Keywords: Green Growth Index, India, composite indicators, environmental sustainability, gender inclusion, governance, South Asia
1 INTRODUCTION
There are several features that make India stand out in a unique manner when compared to other developing countries around the world. For instance, India is the most populous country in the world and the fifth largest country in terms of nominal gross domestic product (GDP). Furthermore, India is one of the quickly growing major economies of the world. Simultaneously, India is among the largest emitters of carbon dioxide. In addition, India has some of the most polluted cities in the world, and there are more than 400 million individuals in the country who lack proper access to clean fuels for cooking purposes.

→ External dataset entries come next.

O 1.426 1.372 -7.224
O 4.419 1.799 -7.089
O 7.065 3.914 -7.072
O 1.734 4.352 -6.953
O 1.224 7.332 -6.993
O 7.209 6.955 -6.86
O 3.874 9.967 -6.946
O 10.256 10.045 -6.876
O 9.633 1.677 -6.837
La 5.648 8.551 -6.023
La 0.084 2.941 -5.892
La 2.868 0.389 -5.601
La 8.484 5.431 -5.554
La 2.842 6.049 -5.641
La 8.633 11.093 -5.385
La 5.672 2.858 -5.312
La 0.045 8.554 -5.338
O 9.829 6.99 -4.471
O 6.887 9.845 -4.477
O 4.466 7.357 -4.364
O 1.633 10.071 -4.434
O 7.507 1.54 -4.307
O 3.862 4.253 -4.342
O 1.354 1.812 -4.229
O 10.012 3.978 -4.207
O 4.416 1.246 -4.079
O 6.936 4.532 -4.085
O 1.474 7.015 -3.869
O 9.883 9.976 -3.716
La 5.963 0.001 -2.874
Bi 8.486 8.402 -2.873
La 0.409 0.013 -2.848
Bi 2.879 2.859 -2.794
Bi 8.485 2.962 -2.849
La 5.297 5.691 -2.822
La 11.056 5.705 -2.802
Bi 2.873 8.492 -2.844
O 9.934 1.432 -2.011
O 1.476 4.337 -1.791
O 4.414 10.12 -1.593
O 6.929 6.831 -1.531
O 6.91 1.608 -1.355
O 9.957 7.486 -1.44
O 1.29 9.535 -1.411
O 7.478 9.826 -1.448
O 4.489 4.027 -1.283
O 3.891 7.117 -1.299
O 1.606 1.28 -1.236
O 9.835 4.41 -1.161
La 8.582 0.292 -0.454
La 0.026 2.802 -0.334
La 5.694 8.525 -0.329
La 2.821 10.958 -0.069
La 2.847 5.319 -0.032
La 8.474 5.929 -0.047

One interstitial Bi atom (Bi9La24O48, charge +4, atomic moments summing to 0.9 μB), loosely relaxed in r2SCAN:
81
Lattice="0 0 -11.3342 0 11.3342 0 11.3342 0 0" pbc="T T T"
La 8.485 5.978 -11.306
La 5.688 2.867 -11.013
La 0.007 8.525 -11.019
O 4.032 1.329 -10.222
O 9.781 10.037 -10.196
O 1.341 3.928 -9.961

This is an inadequate representation in traditional economic indices. The growth rates presented via GDP growth figures do not capture the exhaustion of natural capital resources, inclusion in growth or strength in institutional governance needed to ensure that promises made in the green growth paradigm continue. There is therefore a need for a composite measure that captures the economic, environmental, social and institutional factors in one unified index. This is what the green growth literature has been concerned about in the last two decades. The best approach to this has been the African Green Growth Index (AGGI) created by the African Development Bank (AfDB) and adopted in 22 countries by Kararach et al. (2018) [1]. The five-fold measure that encompasses the socioeconomic foundation, environmental and resource productivity, natural asset base, gender participation, and governance, is a useful indicator given the challenges of data in emerging economies and the Indian environment specifically. The goal here is to establish the base performance score for India and assess its performance on all five dimensions.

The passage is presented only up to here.